What you should do.
Read the forum post about loading partitioned json files in AWS Glue, then answer these questions.
(a) What is the name of the file inside the innermost folder of the layout shown?
(b) Which value does the loading code give to 'groupFiles'?
(c) Which call does the poster use to try to read the schema?

Exercise text.

- - -

Search code examples
amazon-web-servicesamazon-s3aws-glue

Load partitioned json files from S3 in AWS Glue ETL jobs


I'm trying to load json files that are partitioned like this in an S3 storage :

|-json-data
   |-x=something
      |-y=something
         |-data.json

I'm loading them like this in my ETL job

datasource0 = glueContext.create_dynamic_frame_from_options('s3', 
{
  'paths': ['s3://bucket/json-data/'], 
  'recurse': True, 
  'groupFiles': 'inPartition', 
  'partitionKeys':['x', 'y']
}, 
format='json',
transformation_ctx = 'datasource0')

However when I try to read the schema using datasource0.printSchema() I don't have any partition in the schema. I need to have those partitions in the schema to do the transformations. After some research I'm not sure if this is a supported feature of create_dynamic_frame_from_options. Does someone know how to do this ?

- - -

Data provided.
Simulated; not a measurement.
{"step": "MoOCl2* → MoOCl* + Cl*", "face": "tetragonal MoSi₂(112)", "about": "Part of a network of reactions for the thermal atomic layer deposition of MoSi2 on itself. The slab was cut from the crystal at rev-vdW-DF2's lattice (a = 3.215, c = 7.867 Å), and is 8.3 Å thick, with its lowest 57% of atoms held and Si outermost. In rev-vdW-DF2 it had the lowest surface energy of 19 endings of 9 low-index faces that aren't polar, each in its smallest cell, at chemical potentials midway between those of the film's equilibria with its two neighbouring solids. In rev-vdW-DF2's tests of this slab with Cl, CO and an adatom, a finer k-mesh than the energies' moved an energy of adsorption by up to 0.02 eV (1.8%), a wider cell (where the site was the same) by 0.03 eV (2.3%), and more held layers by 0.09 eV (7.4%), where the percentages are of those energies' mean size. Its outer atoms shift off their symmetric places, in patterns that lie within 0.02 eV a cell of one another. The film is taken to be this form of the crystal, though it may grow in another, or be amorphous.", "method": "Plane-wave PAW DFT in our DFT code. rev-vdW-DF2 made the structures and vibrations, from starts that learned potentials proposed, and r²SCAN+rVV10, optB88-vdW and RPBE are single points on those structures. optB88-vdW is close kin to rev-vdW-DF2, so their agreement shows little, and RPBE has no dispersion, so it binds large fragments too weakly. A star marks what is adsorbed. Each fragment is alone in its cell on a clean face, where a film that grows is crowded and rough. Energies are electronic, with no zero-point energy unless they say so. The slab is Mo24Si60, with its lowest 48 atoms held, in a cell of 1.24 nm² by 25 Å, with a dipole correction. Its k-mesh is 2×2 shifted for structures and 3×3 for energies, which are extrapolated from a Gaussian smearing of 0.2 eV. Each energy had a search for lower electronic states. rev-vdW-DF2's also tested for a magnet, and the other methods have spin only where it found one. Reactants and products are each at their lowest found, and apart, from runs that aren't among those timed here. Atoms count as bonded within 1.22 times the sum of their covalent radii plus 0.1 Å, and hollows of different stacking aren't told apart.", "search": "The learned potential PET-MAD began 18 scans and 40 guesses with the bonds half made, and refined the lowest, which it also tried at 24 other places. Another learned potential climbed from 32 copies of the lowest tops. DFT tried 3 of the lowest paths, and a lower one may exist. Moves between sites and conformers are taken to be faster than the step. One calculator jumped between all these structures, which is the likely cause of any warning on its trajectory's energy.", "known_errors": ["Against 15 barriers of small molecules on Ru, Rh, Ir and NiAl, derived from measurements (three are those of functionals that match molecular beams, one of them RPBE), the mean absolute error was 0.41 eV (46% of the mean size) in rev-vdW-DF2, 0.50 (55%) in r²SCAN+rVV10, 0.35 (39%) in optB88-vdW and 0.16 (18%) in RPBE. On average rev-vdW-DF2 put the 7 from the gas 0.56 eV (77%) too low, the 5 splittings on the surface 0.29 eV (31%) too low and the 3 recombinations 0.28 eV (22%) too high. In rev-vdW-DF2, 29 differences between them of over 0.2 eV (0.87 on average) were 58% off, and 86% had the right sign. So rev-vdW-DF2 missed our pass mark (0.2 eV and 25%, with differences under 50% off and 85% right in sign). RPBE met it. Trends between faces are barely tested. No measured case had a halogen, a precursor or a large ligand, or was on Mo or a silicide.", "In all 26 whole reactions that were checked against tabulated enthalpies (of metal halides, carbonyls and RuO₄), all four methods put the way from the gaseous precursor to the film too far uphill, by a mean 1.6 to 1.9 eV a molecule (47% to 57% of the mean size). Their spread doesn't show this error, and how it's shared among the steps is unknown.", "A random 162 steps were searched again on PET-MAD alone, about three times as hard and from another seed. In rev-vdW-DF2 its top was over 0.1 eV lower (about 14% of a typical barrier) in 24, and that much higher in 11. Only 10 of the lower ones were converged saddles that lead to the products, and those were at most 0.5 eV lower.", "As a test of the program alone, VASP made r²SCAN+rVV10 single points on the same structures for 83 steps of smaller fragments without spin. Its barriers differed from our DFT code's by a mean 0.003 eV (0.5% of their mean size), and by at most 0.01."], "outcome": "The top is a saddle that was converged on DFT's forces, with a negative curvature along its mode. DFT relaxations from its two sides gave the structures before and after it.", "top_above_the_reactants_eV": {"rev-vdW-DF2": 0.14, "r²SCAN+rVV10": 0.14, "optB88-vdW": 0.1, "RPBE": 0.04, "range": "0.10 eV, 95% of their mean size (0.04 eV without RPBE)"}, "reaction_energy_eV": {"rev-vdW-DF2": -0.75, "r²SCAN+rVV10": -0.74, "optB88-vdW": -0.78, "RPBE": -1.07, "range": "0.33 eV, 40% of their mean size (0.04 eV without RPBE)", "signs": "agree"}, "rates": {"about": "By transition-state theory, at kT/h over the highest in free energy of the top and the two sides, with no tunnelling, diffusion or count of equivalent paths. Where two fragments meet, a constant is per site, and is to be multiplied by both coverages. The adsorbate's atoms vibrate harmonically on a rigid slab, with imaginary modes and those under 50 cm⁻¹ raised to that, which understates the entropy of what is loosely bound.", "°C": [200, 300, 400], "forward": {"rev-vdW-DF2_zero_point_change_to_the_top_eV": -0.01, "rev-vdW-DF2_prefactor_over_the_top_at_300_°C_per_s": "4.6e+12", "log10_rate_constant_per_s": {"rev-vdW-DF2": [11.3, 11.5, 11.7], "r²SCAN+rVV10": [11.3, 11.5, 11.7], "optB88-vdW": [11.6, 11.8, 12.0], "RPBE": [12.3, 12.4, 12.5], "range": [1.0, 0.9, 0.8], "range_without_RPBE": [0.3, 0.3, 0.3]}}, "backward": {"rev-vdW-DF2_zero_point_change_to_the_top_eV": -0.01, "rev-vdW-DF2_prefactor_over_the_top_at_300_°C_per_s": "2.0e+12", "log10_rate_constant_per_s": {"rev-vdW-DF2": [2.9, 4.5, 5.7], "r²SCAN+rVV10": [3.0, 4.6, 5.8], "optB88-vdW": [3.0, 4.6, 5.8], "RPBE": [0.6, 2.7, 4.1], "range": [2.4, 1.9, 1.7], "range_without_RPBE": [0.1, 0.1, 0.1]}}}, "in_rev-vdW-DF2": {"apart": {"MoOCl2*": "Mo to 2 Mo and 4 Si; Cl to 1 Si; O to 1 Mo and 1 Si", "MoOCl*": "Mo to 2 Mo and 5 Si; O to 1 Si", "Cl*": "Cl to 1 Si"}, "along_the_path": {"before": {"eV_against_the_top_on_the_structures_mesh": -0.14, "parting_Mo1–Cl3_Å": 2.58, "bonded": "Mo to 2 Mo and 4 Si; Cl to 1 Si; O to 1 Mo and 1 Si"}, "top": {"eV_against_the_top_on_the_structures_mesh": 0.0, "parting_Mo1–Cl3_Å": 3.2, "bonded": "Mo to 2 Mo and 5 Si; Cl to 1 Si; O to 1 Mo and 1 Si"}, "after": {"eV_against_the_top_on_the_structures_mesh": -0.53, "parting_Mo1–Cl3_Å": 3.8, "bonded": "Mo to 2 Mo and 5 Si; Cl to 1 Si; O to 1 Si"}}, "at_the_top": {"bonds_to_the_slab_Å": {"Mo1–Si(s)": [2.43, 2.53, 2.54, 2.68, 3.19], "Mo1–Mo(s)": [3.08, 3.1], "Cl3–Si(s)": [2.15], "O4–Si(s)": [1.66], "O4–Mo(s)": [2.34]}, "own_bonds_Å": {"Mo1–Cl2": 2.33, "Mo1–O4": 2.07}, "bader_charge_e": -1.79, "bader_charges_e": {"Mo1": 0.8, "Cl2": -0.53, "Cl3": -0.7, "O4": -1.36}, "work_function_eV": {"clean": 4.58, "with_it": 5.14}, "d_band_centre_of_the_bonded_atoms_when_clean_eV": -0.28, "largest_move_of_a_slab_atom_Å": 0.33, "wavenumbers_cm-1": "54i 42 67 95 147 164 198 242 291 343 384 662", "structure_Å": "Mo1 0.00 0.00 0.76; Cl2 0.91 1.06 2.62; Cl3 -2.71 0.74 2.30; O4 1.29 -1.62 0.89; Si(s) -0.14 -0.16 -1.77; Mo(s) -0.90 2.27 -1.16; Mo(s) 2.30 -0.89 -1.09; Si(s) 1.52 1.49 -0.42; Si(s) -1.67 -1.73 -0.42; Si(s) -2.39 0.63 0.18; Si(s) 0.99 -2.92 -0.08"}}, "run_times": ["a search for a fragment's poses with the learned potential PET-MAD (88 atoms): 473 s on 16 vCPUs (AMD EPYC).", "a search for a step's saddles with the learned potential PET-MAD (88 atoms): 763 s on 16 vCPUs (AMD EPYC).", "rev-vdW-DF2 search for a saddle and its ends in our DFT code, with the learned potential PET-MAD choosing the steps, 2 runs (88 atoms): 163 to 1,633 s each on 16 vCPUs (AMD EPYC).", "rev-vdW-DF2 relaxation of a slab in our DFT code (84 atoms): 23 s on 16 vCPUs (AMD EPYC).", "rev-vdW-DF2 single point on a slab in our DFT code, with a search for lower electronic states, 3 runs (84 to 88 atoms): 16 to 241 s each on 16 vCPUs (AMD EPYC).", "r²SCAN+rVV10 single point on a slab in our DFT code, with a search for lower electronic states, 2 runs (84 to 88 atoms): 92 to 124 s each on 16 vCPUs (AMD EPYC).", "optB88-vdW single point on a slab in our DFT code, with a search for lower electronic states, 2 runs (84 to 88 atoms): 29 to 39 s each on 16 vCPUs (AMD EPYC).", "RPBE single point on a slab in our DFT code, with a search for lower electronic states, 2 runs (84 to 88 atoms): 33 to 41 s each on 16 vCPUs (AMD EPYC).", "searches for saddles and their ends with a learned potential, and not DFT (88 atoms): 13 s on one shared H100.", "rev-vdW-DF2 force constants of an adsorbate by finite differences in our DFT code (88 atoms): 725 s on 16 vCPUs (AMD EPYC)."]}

- - -

Reply to the exercise.
(a) data.json
(b) 'inPartition'
(c) datasource0.printSchema()